Excerpt to read:

····················

Culture has always been class-based. Rich people went to the opera; the poor listened to heavy metal. But what we read and watch and listen to is becoming segmented into more striations with wider gaps between them, reflecting income distribution.
I was thinking about this while reading that ultimate periodical for, by and about the richest one percent: The Sunday New York Times.
The Times is historically elitist: You get lots of reviews of classical music and fine arts, hardly anything about rock, hip-hop or comics. In Timesworld, a $150 dinner qualifies as a moderately expensive meal. A $650 hotel room is something you might actually consider.
But recently I’ve noticed that the gaps between what the Times prints to try to attract the audience targeted by its advertisers and the interests and tastes of most of its upper-middle-class striver readers are getting more pronounced. Just this weekend, I was tearing through the Sunday edition. (Despite lower page counts, it is still a whale of a paper.) I did it in under an hour.

····················

Use the article on culture and the Times to answer these short questions.
1. According to the opening lines, what did the poor listen to?
2. What price is given for a dinner that counts as moderately expensive in Timesworld?
3. How long did it take the writer to get through the Sunday edition?

Collected data:

····················

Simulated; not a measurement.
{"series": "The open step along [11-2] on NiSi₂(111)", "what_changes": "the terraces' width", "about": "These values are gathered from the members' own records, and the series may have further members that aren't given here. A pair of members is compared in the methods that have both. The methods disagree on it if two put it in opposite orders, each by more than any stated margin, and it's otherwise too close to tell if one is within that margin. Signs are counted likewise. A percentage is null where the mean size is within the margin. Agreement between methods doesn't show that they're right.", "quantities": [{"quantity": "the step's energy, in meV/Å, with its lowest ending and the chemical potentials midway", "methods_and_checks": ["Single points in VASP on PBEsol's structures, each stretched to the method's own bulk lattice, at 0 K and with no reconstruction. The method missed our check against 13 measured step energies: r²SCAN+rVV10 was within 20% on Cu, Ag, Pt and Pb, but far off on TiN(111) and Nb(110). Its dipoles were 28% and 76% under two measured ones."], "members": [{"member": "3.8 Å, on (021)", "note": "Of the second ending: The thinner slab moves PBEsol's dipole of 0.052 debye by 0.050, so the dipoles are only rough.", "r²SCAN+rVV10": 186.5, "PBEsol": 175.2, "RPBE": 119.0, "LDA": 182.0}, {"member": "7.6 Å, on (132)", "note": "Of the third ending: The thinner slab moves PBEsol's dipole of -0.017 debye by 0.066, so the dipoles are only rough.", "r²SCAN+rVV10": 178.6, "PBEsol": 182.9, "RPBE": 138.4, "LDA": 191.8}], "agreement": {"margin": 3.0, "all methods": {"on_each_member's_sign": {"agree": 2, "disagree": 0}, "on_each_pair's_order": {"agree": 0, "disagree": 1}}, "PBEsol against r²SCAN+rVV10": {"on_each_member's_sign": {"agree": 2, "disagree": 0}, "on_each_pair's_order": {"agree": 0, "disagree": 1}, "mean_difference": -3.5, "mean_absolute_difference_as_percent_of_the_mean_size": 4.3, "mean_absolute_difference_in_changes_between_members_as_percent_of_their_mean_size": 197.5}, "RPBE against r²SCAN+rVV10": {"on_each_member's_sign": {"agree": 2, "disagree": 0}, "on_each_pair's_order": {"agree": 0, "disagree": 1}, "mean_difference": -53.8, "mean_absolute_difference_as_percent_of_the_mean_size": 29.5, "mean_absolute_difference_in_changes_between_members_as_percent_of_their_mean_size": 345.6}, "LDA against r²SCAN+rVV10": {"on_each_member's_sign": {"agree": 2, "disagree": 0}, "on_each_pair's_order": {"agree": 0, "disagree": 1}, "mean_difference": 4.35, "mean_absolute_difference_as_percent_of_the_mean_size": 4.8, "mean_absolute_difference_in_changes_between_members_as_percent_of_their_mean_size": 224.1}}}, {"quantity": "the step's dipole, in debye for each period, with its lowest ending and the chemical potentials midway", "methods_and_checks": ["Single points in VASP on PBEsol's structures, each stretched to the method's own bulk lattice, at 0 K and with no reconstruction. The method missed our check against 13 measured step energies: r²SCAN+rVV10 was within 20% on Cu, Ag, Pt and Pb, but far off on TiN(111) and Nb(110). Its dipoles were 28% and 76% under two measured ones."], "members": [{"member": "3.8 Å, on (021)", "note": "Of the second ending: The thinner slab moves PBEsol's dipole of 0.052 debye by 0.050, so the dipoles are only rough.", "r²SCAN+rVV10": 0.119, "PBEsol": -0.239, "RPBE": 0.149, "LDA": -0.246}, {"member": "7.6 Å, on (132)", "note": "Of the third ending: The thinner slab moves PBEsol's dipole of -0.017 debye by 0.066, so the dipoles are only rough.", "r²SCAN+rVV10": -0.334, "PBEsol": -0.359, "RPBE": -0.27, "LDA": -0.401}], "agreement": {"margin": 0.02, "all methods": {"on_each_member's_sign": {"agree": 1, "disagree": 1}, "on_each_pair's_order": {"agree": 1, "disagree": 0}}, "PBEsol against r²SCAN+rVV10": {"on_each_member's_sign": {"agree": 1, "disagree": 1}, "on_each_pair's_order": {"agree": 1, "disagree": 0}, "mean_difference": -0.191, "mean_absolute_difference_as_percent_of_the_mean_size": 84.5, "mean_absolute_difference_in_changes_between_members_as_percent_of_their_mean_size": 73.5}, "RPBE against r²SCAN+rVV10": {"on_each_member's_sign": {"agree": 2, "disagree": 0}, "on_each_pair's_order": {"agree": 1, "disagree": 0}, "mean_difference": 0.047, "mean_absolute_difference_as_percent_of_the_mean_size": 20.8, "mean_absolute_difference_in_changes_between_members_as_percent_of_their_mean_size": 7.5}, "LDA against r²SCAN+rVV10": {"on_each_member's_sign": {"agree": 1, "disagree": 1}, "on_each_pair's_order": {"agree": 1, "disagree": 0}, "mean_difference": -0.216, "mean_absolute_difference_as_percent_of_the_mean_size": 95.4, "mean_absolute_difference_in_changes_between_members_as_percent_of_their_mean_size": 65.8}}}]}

····················

Solution to this exercise:
1. Heavy metal.
2. $150.
3. Under an hour.